Help! I can't filter out docs with bad ids in reindex

Our index has a number of docs with bad ids. They were set by this script during a previous reindex:

def lowerCaseAuthor = ctx.author_string != null ? ctx.author_string.toLowerCase() : null;
def lowerCasePub = ctx.publication_fqdn != null ? ctx.publication_fqdn.toLowerCase() : null;
ctx._id =  lowerCaseAuthor + lowerCasePub + ctx.collection_id

The problem is that some our author_string fields are very long. More than 256 characters long making the id fields longer than the 256 character limit.

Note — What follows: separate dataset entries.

Relaxed surfaces of ScZr7Al6 (P-6m2)

Miller indices refer to the conventional cell with roughly a = 5.4 Å, c = 10.8 Å. A slab's termination, or an adsorbate's site, needn't be the most stable one. Unless it was free, the lattice is the bulk crystal's, which may come from another functional.

A (10-11) slab (18 Al, 3 Sc and 21 Zr atoms), relaxed in r2SCAN with the first 14 atoms held:
42
Lattice="5.4473 0 0 2.7237 11.7532 0 0 0 26.9243" pbc="T T F"
Zr 2.724 4.221 11.821
Zr 5.447 8.597 12.022
Al 5.447 5.492 12.37
Al 4.092 11.389 12.391
Al 6.803 11.389 12.391
Zr 5.447 2.405 12.742
Zr 2.724 6.785 12.945
Zr 2.724 9.147 13.98
Zr 2.724 1.774 14.182
Al 1.368 4.541 14.54
Al 4.079 4.541 14.54
Al 5.447 10.446 14.541
Sc 5.447 7.335 14.902
Zr 2.724 11.711 15.103
Zr 5.448 5.893 7.712
Zr 2.724 10.565 7.815
Al 2.724 7.357 7.94
Al 1.337 1.544 8.079
Al 4.11 1.543 8.079
Zr 2.724 4.317 8.569
Zr 5.446 8.555 8.678
Zr 5.449 10.999 9.628
Zr 5.447 3.683 9.855
Al 5.447 0.559 10.202
Al 4.085 6.432 10.222
Al 6.81 6.432 10.222
Sc 2.724 9.237 10.525
Zr 2.722 1.884 10.735
Zr 5.447 2.302 16.197
Zr 2.724 6.684 16.439
Al 2.723 3.614 16.721
Al 4.069 9.496 16.706
Al 6.827 9.497 16.705
Zr 2.724 0.486 17.057
Zr 5.447 4.954 17.254
Zr 5.449 7.401 18.26
Zr 2.724 11.617 18.374
Al 1.373 2.581 18.832
Al 4.075 2.583 18.83
Al 2.724 8.604 18.952
Sc 2.722 5.352 19.134
Zr 5.448 10.048 19.21

A (10-11) slab (18 Al, 3 Sc and 21 Zr atoms), relaxed in r2SCAN with the first 14 atoms held:
42
Lattice="5.4473 0 0 2.7237 11.7532 0 0 0 26.9276" pbc="T T F"
Zr 5.447 11.04 11.821
Zr 5.447 3.667 12.024
Al 5.447 0.587 12.382
Al 4.092 6.434 12.382
Al 6.803 6.434 12.382
Sc 2.724 9.228 12.744
Zr 2.724 1.852 12.945
Zr 2.724 4.221 13.983
Zr 5.447 8.597 14.184
Al 5.447 5.492 14.532
Al 4.092 11.389 14.553
Al 6.803 11.389 14.553
Zr 5.447 2.405 14.904
Zr 2.724 6.785 15.107
Zr 5.447 0.982 7.728
Zr 2.724 5.613 7.841
Al 2.723 2.432 7.958
Al 4.048 8.337 8.108
Al 6.848 8.337 8.109
Sc 5.447 11.125 8.537
Zr 5.446 3.606 8.661
Zr 5.449 6.062 9.629
Zr 2.724 10.508 9.85
Al 1.366 1.52 10.231
Al 4.081 1.52 10.232
Al 2.724 7.358 10.211
Zr 2.723 4.308 10.524
Zr 5.447 8.712 10.727
Zr 2.726 9.098 16.209
Zr 2.724 1.763 16.406
Al 1.376 4.559 16.709
Al 4.071 4.559 16.709
Al 5.447 10.456 16.7
Sc 5.445 7.336 17.048
Zr 5.446 0.01 17.28
Zr 5.447 2.461 18.274
Zr 2.723 6.689 18.389
Al 4.096 9.494 18.854
Al 6.799 9.494 18.853
Al 2.723 3.654 18.968
Zr 2.723 0.438 19.068
Zr 5.446 5.093 19.216

A (10-10) slab (18 Al, 3 Sc and 21 Zr atoms), relaxed in r2SCAN with the first 14 atoms held:
42
Lattice="5.4473 0 0 0 10.7649 0 0 0 27.5801" pbc="T T F"
Sc 0 0 12.218
Zr 0 5.382 12.218
Al 1.368 2.705 13.008
Al 4.079 2.705 13.008
Al 1.368 8.06 13.008
Al 4.079 8.06 13.008
Zr 2.724 0 13.79
Zr 2.724 5.382 13.79
Zr 0 1.289 15.363
Al 2.724 2.705 15.355
Zr 0 4.089 15.363
Zr 0 6.676 15.363
Al 2.724 8.06 15.355
Zr 0 9.476 15.363
Sc 2.724 0 7.647
Zr 2.724 5.382 7.714
Al 1.371 2.691 8.236
Al 4.076 2.691 8.236
Al 1.371 8.074 8.236
Al 4.076 8.074 8.236
Zr 0 0 9.138
Zr 0 5.382 9.069
Zr 2.724 1.276 10.632
Al 0 2.704 10.619
Zr 2.724 4.096 10.634
Zr 2.724 6.669 10.634
Al 0 8.061 10.619
Zr 2.724 9.489 10.632
Sc 2.724 0 16.957
Zr 2.724 5.382 16.963
Al 1.341 2.699 17.714
Al 4.106 2.699 17.714
Al 1.341 8.066 17.714
Al 4.106 8.066 17.714
Zr 0 0 18.605
Zr 0 5.382 18.62
Zr 2.724 1.38 19.938
Zr 2.724 3.996 19.929
Zr 2.724 6.769 19.929
Zr 2.724 9.384 19.938
Al 0 2.693 20.114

Now that I am trying to reindex again, I am getting frequent errors trying to reindex.

"error": { - 
    "type": "action_request_validation_exception",
    "reason": "Validation Failed: 1: id is too long, must be no longer than 512 bytes but was: 529;"
  }

I had thought that maybe I could filter out the bad docs in the reindex. I came up with the query which seems to work fine as a standalone query:

{
    "query": {
    "bool" : {
        "filter": {
            "script": {
                "script":"doc['_id'].value.length() > 256"
            }
         }
        }
    }
}

To count the number of docs with ids that are too long. But when I apply this query script to my reindex:

{
  "source": {
    "index": "testing",
    "query": {
      "bool": {
        "filter": {
          "script": {
            "script": "doc['_id'].value.length() < 256"
          }
        }
      }
    }
  },
  "dest": {
    "index": "testing_v6"
  }
}

I am back to square one. It runs a bit and then I get the same validation error as above:

"error": { - 
    "type": "action_request_validation_exception",
    "reason": "Validation Failed: 1: id is too long, must be no longer than 512 bytes but was: 529;"
  }

Please don't create multiple topics on the same thing - Cannot reindex due to bad id field(s)

Feel free to bump your original topic and add a bit more info to it though :slight_smile: